» TASK DIRECTIONS:
The whole listing below is to be repeated without alteration.

» SOURCE MATERIAL:
--*--

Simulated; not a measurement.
{"formula": "Cd4SiS6", "space_group": "Cc", "property": "surface energy and band edges", "of": {"face": "(1 1 0)", "terminations": ["Cd, with Cd at 0.09 Å and 2 S at 0.87 Å beneath it as cut", "S, with Si at 0.69 Å beneath it as cut"]}, "method": {"name": "r²SCAN on a slab", "program": "dft"}, "notes": ["The slab's two sides differ, so its energy and stress are their means, and any pair of numbers is in the order of the terminations.", "The slab is bare and stoichiometric. A learned potential (PET-OMat) chose its cut.", "The remaining notes are on the crystal's structure and ground state.", "The gap in r²SCAN is typically 20 to 30% too narrow, by our tests."], "caution": "Some of these results are doubtful; see the notes after them.", "values": {"mean_surface_energy_J_per_m2": null, "ionisation_energy_eV": null, "electron_affinity_eV": null}, "structure": {"cell": {"a": 12.432, "b": 7.097, "c": 12.457, "beta": 110.54}, "sites": [["Cd", "4a", 0, 0.0774, 0], ["Cd", "4a", 0.1319, 0.3023, 0.3446], ["Cd", "4a", 0.3167, 0.3879, 0.6926], ["Cd", "4a", 0.3441, 0.1056, 0.0043], ["Si", "4a", 0.0674, 0.23, 0.7549], ["S", "4a", 0.1116, 0.4719, 0.6768], ["S", "4a", 0.1373, 0.0131, 0.2068], ["S", "4a", 0.1405, 0.2703, 0.9354], ["S", "4a", 0.3222, 0.2485, 0.507], ["S", "4a", 0.3863, 0.2617, 0.2031], ["S", "4a", 0.4485, 0.2707, 0.8862]], "relaxed_in": "r²SCAN", "starting_structure": "a measured one from the Crystallography Open Database", "slab": {"atoms": 66, "thickness_A": 18.2, "surface_cell": {"a": 7.16, "b": 12.33, "gamma": 74.2}}}, "ground_state": {"method": "r²SCAN", "program": "dft", "energy_above_hull_meV_per_atom": 0, "magnetic_order": "none"}, "notes_on_the_results": {"notes": ["As cut, the slab has an electric field inside, from a polar cut or from charge that passes between its sides, and it wasn't relaxed. Another termination of this face needn't have one. Such a field tilts a slab's levels, and makes its energy depend on its thickness. So its figures are unreliable, and none is given as a value.", "The cut breaks 5.9 Cd–S (2.53 to 2.69 Å) and 1.2 Si–S (2.14 Å) bonds per nm², besides 2.4 Cd–S (3.23 to 3.31 Å) contacts, for the two new faces together."], "on_the_method": {"known_error": "None applies, since it gives no value."}}, "run_times": {"this_property": ["The learned potential PET-OMat, first guess at the structure, which DFT may not use (22 atoms): 12 s on 4 vCPUs (AMD EPYC).", "The learned potential PET-OMat, screening and relaxations of candidate slabs, 6 runs (at most 128 atoms): from 73 s (1 face) to 5.8 min (14 faces) on 16 vCPUs, summing to 22 min.", "r²SCAN single point, 30 runs: from 15 s (44 atoms, 20 k-points) to 6.5 min (132 atoms, 20 k-points, cell with vacuum) on 16 vCPUs (AMD EPYC), summing to 61 min.", "r²SCAN single point, 6 runs (22 atoms): from 36 s (24 k-points) to 67 s (30 k-points) on 4 vCPUs (Intel Xeon), summing to 5.1 min.", "r²SCAN single point with band energies, 2 runs (22 atoms, bands at 1 k-point): 30 s (15 k-points) and 44 s (24 k-points) on 4 vCPUs (Intel Xeon).", "HSE06 single point (22 atoms, 24 k-points): 34 s on 32 vCPUs (Intel Xeon).", "Together these used 23 vCPU-hours.", "These runs were for 9 cuts of its faces together."]}}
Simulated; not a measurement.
{"formula": "Fe2TiO4", "space_group": "Imma", "property": "the elastic constants, and the bulk, shear and Young's moduli, in a hybrid", "method": {"name": "small strains in a hybrid, starting from the crystal as relaxed in HSEsol", "program": "dft", "run_in": "HSEsol", "in_general": "The crystal is strained slightly along each independent direction, in the hybrid that relaxed it and its own magnetic order. Each cell's atoms are relaxed on a coarse k-mesh, and r²SCAN's change of stress on a fine one corrects for that, except in a magnetic or correlated insulator, or where a strain nearly closes r²SCAN's gap. The moduli are Hill's means at 0 K. The DFT code relaxes the crystal and each strained cell's atoms, and gives the stresses. Our own scripts combine them and fit the constants.", "caveats": ["The real crystal is a cubic inverse spinel, with Ti and Fe mixed on the octahedral sites. This is an ordered model of it, in Imma, whose a and b axes lie at 45° to the cube's."]}, "caution": "Some of these results are doubtful; see the notes after them.", "values": {"bulk_modulus_in_GPa": null, "shear_modulus_in_GPa": null, "Young's_modulus_in_GPa": null}, "structure": {"cell": {"a": 5.805, "b": 5.904, "c": 8.788}, "sites": [["Fe", "4c", 0.25, 0.25, 0.25], ["Fe", "4e", 0, 0.25, 0.6372], ["Ti", "4a", 0, 0, 0], ["O", "8h", 0, 0.005, 0.2187], ["O", "8i", 0.2256, 0.25, 0.0026]], "relaxed_in": "HSEsol", "starting_structure": "a guess, made by putting its elements into the structure of NiFe2O4 from the Materials Project"}, "notes_on_the_results": {"notes": ["There are no reliable elastic constants in HSEsol. A strained cell lies 2.1 meV per atom lower than it would if its stress were linear in the strain, so the stresses give no reliable elastic constants. That can happen where a strain lets an open shell's orbitals or spins settle into another state, or where the crystal is near an instability.", "A linear fit to the stresses all the same gives, in GPa, C₁₁ = 236, C₁₂ = 98.0, C₁₃ = 157, C₂₂ = 339, C₂₃ = 135, C₃₃ = 253, C₄₄ = 61.7, C₅₅ = 62.4, C₆₆ = −9.4 (atoms relaxed under strains of about 1%, x along a and y in the plane of a and b). By those the crystal would be mechanically unstable. These numbers may be far off, and don't count as results."]}, "run_times": {"this_calculation": ["HSEsol relaxation in a fixed cell for the elastic constants, 7 runs (14 atoms, 75 k-points, spin-polarised): from 3.0 min (1 step) to 56 min (12 steps) on 16 vCPUs, summing to 3.1 h."]}}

--*--

» EXERCISE RESPONSE:
Simulated; not a measurement.
{"formula": "Cd4SiS6", "space_group": "Cc", "property": "surface energy and band edges", "of": {"face": "(1 1 0)", "terminations": ["Cd, with Cd at 0.09 Å and 2 S at 0.87 Å beneath it as cut", "S, with Si at 0.69 Å beneath it as cut"]}, "method": {"name": "r²SCAN on a slab", "program": "dft"}, "notes": ["The slab's two sides differ, so its energy and stress are their means, and any pair of numbers is in the order of the terminations.", "The slab is bare and stoichiometric. A learned potential (PET-OMat) chose its cut.", "The remaining notes are on the crystal's structure and ground state.", "The gap in r²SCAN is typically 20 to 30% too narrow, by our tests."], "caution": "Some of these results are doubtful; see the notes after them.", "values": {"mean_surface_energy_J_per_m2": null, "ionisation_energy_eV": null, "electron_affinity_eV": null}, "structure": {"cell": {"a": 12.432, "b": 7.097, "c": 12.457, "beta": 110.54}, "sites": [["Cd", "4a", 0, 0.0774, 0], ["Cd", "4a", 0.1319, 0.3023, 0.3446], ["Cd", "4a", 0.3167, 0.3879, 0.6926], ["Cd", "4a", 0.3441, 0.1056, 0.0043], ["Si", "4a", 0.0674, 0.23, 0.7549], ["S", "4a", 0.1116, 0.4719, 0.6768], ["S", "4a", 0.1373, 0.0131, 0.2068], ["S", "4a", 0.1405, 0.2703, 0.9354], ["S", "4a", 0.3222, 0.2485, 0.507], ["S", "4a", 0.3863, 0.2617, 0.2031], ["S", "4a", 0.4485, 0.2707, 0.8862]], "relaxed_in": "r²SCAN", "starting_structure": "a measured one from the Crystallography Open Database", "slab": {"atoms": 66, "thickness_A": 18.2, "surface_cell": {"a": 7.16, "b": 12.33, "gamma": 74.2}}}, "ground_state": {"method": "r²SCAN", "program": "dft", "energy_above_hull_meV_per_atom": 0, "magnetic_order": "none"}, "notes_on_the_results": {"notes": ["As cut, the slab has an electric field inside, from a polar cut or from charge that passes between its sides, and it wasn't relaxed. Another termination of this face needn't have one. Such a field tilts a slab's levels, and makes its energy depend on its thickness. So its figures are unreliable, and none is given as a value.", "The cut breaks 5.9 Cd–S (2.53 to 2.69 Å) and 1.2 Si–S (2.14 Å) bonds per nm², besides 2.4 Cd–S (3.23 to 3.31 Å) contacts, for the two new faces together."], "on_the_method": {"known_error": "None applies, since it gives no value."}}, "run_times": {"this_property": ["The learned potential PET-OMat, first guess at the structure, which DFT may not use (22 atoms): 12 s on 4 vCPUs (AMD EPYC).", "The learned potential PET-OMat, screening and relaxations of candidate slabs, 6 runs (at most 128 atoms): from 73 s (1 face) to 5.8 min (14 faces) on 16 vCPUs, summing to 22 min.", "r²SCAN single point, 30 runs: from 15 s (44 atoms, 20 k-points) to 6.5 min (132 atoms, 20 k-points, cell with vacuum) on 16 vCPUs (AMD EPYC), summing to 61 min.", "r²SCAN single point, 6 runs (22 atoms): from 36 s (24 k-points) to 67 s (30 k-points) on 4 vCPUs (Intel Xeon), summing to 5.1 min.", "r²SCAN single point with band energies, 2 runs (22 atoms, bands at 1 k-point): 30 s (15 k-points) and 44 s (24 k-points) on 4 vCPUs (Intel Xeon).", "HSE06 single point (22 atoms, 24 k-points): 34 s on 32 vCPUs (Intel Xeon).", "Together these used 23 vCPU-hours.", "These runs were for 9 cuts of its faces together."]}}
Simulated; not a measurement.
{"formula": "Fe2TiO4", "space_group": "Imma", "property": "the elastic constants, and the bulk, shear and Young's moduli, in a hybrid", "method": {"name": "small strains in a hybrid, starting from the crystal as relaxed in HSEsol", "program": "dft", "run_in": "HSEsol", "in_general": "The crystal is strained slightly along each independent direction, in the hybrid that relaxed it and its own magnetic order. Each cell's atoms are relaxed on a coarse k-mesh, and r²SCAN's change of stress on a fine one corrects for that, except in a magnetic or correlated insulator, or where a strain nearly closes r²SCAN's gap. The moduli are Hill's means at 0 K. The DFT code relaxes the crystal and each strained cell's atoms, and gives the stresses. Our own scripts combine them and fit the constants.", "caveats": ["The real crystal is a cubic inverse spinel, with Ti and Fe mixed on the octahedral sites. This is an ordered model of it, in Imma, whose a and b axes lie at 45° to the cube's."]}, "caution": "Some of these results are doubtful; see the notes after them.", "values": {"bulk_modulus_in_GPa": null, "shear_modulus_in_GPa": null, "Young's_modulus_in_GPa": null}, "structure": {"cell": {"a": 5.805, "b": 5.904, "c": 8.788}, "sites": [["Fe", "4c", 0.25, 0.25, 0.25], ["Fe", "4e", 0, 0.25, 0.6372], ["Ti", "4a", 0, 0, 0], ["O", "8h", 0, 0.005, 0.2187], ["O", "8i", 0.2256, 0.25, 0.0026]], "relaxed_in": "HSEsol", "starting_structure": "a guess, made by putting its elements into the structure of NiFe2O4 from the Materials Project"}, "notes_on_the_results": {"notes": ["There are no reliable elastic constants in HSEsol. A strained cell lies 2.1 meV per atom lower than it would if its stress were linear in the strain, so the stresses give no reliable elastic constants. That can happen where a strain lets an open shell's orbitals or spins settle into another state, or where the crystal is near an instability.", "A linear fit to the stresses all the same gives, in GPa, C₁₁ = 236, C₁₂ = 98.0, C₁₃ = 157, C₂₂ = 339, C₂₃ = 135, C₃₃ = 253, C₄₄ = 61.7, C₅₅ = 62.4, C₆₆ = −9.4 (atoms relaxed under strains of about 1%, x along a and y in the plane of a and b). By those the crystal would be mechanically unstable. These numbers may be far off, and don't count as results."]}, "run_times": {"this_calculation": ["HSEsol relaxation in a fixed cell for the elastic constants, 7 runs (14 atoms, 75 k-points, spin-polarised): from 3.0 min (1 step) to 56 min (12 steps) on 16 vCPUs, summing to 3.1 h."]}}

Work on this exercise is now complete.